_EXERCISE:_
Which lines of the records contain the word "does"? Copy each one.

### DATA FOR REVIEW

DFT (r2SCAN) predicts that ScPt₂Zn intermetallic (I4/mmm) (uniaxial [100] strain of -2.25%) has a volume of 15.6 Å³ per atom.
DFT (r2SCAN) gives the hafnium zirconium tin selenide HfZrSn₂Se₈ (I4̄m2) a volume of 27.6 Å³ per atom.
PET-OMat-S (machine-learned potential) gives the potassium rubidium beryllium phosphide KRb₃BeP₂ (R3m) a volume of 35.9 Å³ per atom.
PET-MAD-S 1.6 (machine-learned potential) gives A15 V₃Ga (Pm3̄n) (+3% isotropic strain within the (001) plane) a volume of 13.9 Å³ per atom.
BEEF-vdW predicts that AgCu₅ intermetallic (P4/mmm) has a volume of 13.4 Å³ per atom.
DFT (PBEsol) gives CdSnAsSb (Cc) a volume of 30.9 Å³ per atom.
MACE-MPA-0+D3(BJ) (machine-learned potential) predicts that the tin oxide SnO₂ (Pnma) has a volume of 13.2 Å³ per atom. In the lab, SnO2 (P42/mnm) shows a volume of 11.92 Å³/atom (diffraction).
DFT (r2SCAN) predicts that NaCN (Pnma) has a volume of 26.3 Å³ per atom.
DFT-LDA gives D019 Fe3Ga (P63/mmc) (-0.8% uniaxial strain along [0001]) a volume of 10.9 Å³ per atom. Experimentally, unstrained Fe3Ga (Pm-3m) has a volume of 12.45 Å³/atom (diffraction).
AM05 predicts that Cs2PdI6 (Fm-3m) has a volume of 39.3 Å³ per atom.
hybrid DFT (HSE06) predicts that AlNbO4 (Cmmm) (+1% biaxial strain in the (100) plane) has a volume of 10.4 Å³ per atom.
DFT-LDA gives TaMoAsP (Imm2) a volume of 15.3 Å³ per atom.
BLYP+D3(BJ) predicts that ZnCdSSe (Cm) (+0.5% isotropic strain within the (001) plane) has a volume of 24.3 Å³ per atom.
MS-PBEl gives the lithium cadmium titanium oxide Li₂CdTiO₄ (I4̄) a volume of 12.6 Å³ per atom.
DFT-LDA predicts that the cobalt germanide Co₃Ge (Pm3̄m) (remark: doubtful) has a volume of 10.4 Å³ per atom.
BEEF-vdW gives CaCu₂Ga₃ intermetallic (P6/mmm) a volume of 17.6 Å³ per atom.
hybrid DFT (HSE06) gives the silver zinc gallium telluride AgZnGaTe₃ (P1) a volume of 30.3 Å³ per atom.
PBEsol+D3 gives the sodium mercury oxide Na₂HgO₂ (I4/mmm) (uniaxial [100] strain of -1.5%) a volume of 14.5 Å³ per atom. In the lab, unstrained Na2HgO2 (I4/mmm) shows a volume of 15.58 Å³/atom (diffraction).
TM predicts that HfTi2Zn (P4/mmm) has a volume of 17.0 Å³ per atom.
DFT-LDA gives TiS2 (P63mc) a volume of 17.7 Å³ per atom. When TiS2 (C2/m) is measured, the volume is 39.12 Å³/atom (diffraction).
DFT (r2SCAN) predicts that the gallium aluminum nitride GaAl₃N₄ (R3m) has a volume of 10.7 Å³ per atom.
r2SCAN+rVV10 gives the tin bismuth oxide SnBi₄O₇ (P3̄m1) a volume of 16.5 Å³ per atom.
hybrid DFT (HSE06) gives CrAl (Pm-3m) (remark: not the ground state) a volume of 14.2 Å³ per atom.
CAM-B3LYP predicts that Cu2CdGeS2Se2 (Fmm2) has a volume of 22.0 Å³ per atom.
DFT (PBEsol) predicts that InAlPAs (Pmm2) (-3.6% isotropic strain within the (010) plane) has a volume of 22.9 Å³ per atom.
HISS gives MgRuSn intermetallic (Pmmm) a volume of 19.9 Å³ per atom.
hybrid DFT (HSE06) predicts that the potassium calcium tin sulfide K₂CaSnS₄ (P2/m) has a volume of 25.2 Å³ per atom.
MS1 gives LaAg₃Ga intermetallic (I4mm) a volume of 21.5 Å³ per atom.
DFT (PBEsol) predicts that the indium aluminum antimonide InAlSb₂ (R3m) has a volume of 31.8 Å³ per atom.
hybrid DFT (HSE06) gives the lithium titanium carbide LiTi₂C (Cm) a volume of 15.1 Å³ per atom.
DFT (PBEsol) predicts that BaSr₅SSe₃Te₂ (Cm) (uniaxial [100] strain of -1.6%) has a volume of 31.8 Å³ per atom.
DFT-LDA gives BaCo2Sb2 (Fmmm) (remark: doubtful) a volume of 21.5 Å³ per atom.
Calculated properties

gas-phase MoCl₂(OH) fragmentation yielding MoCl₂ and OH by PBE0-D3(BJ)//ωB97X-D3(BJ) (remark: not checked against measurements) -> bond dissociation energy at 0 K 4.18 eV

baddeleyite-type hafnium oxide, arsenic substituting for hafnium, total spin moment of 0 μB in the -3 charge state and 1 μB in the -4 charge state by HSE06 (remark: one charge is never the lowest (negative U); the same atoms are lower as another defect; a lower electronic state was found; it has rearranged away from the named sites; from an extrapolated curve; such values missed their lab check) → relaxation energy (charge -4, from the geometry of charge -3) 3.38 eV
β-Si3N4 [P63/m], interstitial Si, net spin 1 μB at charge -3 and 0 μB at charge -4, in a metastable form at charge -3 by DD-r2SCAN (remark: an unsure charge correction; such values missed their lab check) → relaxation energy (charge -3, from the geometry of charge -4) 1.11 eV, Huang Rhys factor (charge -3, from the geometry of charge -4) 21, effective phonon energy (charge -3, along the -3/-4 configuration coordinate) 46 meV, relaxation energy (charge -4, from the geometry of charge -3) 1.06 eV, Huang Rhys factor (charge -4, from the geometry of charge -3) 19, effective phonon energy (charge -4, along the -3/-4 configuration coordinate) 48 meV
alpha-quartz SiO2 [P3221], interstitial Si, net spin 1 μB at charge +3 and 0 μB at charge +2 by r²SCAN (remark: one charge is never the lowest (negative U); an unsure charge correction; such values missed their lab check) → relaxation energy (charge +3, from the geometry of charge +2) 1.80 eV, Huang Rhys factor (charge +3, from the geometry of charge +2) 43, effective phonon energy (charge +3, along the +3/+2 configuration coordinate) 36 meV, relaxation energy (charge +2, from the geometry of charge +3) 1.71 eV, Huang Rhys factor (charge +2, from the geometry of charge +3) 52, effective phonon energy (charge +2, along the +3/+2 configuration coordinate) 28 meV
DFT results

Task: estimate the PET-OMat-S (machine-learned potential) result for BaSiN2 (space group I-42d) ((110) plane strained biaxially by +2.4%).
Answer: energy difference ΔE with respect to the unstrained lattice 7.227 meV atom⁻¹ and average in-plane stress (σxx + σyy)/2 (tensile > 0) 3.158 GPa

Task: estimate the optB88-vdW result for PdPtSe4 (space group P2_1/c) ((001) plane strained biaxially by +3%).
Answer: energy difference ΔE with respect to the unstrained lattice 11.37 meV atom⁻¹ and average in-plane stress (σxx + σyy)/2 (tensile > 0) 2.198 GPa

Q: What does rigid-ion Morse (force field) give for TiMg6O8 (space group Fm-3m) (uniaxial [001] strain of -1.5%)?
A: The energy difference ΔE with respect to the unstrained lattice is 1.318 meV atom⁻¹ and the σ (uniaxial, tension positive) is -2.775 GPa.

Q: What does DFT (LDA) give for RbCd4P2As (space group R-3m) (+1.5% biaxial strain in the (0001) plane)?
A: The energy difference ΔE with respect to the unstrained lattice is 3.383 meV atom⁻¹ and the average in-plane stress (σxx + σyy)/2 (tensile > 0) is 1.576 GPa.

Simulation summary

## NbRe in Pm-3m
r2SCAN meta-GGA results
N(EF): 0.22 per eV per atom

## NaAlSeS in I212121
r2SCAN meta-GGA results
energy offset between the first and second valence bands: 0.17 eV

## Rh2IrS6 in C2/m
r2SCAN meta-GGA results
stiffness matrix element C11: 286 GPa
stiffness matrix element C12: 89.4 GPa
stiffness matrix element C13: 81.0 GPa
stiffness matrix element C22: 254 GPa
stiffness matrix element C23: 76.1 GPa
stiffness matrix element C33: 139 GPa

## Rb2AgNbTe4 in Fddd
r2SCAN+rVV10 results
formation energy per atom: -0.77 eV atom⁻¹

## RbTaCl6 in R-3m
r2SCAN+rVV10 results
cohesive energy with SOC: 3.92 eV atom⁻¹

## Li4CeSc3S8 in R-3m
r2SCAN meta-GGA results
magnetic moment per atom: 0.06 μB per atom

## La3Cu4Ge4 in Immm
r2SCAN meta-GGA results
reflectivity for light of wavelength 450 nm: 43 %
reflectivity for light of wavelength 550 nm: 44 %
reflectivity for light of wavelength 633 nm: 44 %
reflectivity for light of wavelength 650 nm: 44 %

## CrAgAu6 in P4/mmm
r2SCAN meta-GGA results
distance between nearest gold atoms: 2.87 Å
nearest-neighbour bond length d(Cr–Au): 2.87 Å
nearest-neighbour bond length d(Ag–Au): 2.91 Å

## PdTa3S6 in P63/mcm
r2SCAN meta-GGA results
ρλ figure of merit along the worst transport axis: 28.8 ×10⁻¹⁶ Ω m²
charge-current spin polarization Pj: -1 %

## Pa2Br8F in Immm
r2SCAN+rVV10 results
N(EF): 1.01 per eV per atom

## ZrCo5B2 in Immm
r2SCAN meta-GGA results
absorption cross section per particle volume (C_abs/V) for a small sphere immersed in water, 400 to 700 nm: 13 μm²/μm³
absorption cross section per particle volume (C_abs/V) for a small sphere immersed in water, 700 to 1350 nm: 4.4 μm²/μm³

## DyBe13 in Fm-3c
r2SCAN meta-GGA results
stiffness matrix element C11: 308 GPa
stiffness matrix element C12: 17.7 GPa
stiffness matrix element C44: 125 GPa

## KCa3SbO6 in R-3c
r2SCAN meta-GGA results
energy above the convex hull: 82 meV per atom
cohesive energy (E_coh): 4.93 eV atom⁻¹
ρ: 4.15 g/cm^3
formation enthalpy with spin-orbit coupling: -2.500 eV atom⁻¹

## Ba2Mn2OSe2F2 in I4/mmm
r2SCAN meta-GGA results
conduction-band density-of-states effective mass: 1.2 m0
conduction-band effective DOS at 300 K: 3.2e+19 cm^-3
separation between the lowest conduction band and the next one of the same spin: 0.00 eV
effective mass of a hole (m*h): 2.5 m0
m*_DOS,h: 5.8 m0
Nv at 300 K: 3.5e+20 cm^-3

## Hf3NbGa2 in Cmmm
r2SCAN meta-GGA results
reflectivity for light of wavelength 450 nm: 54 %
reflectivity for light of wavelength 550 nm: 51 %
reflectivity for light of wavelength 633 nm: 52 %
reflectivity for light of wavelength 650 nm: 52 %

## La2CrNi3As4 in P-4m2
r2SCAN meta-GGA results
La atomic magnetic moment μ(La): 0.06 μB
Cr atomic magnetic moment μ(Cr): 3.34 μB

######

_OUTPUT FOR THIS EXERCISE:_
Q: What does rigid-ion Morse (force field) give for TiMg6O8 (space group Fm-3m) (uniaxial [001] strain of -1.5%)?
Q: What does DFT (LDA) give for RbCd4P2As (space group R-3m) (+1.5% biaxial strain in the (0001) plane)?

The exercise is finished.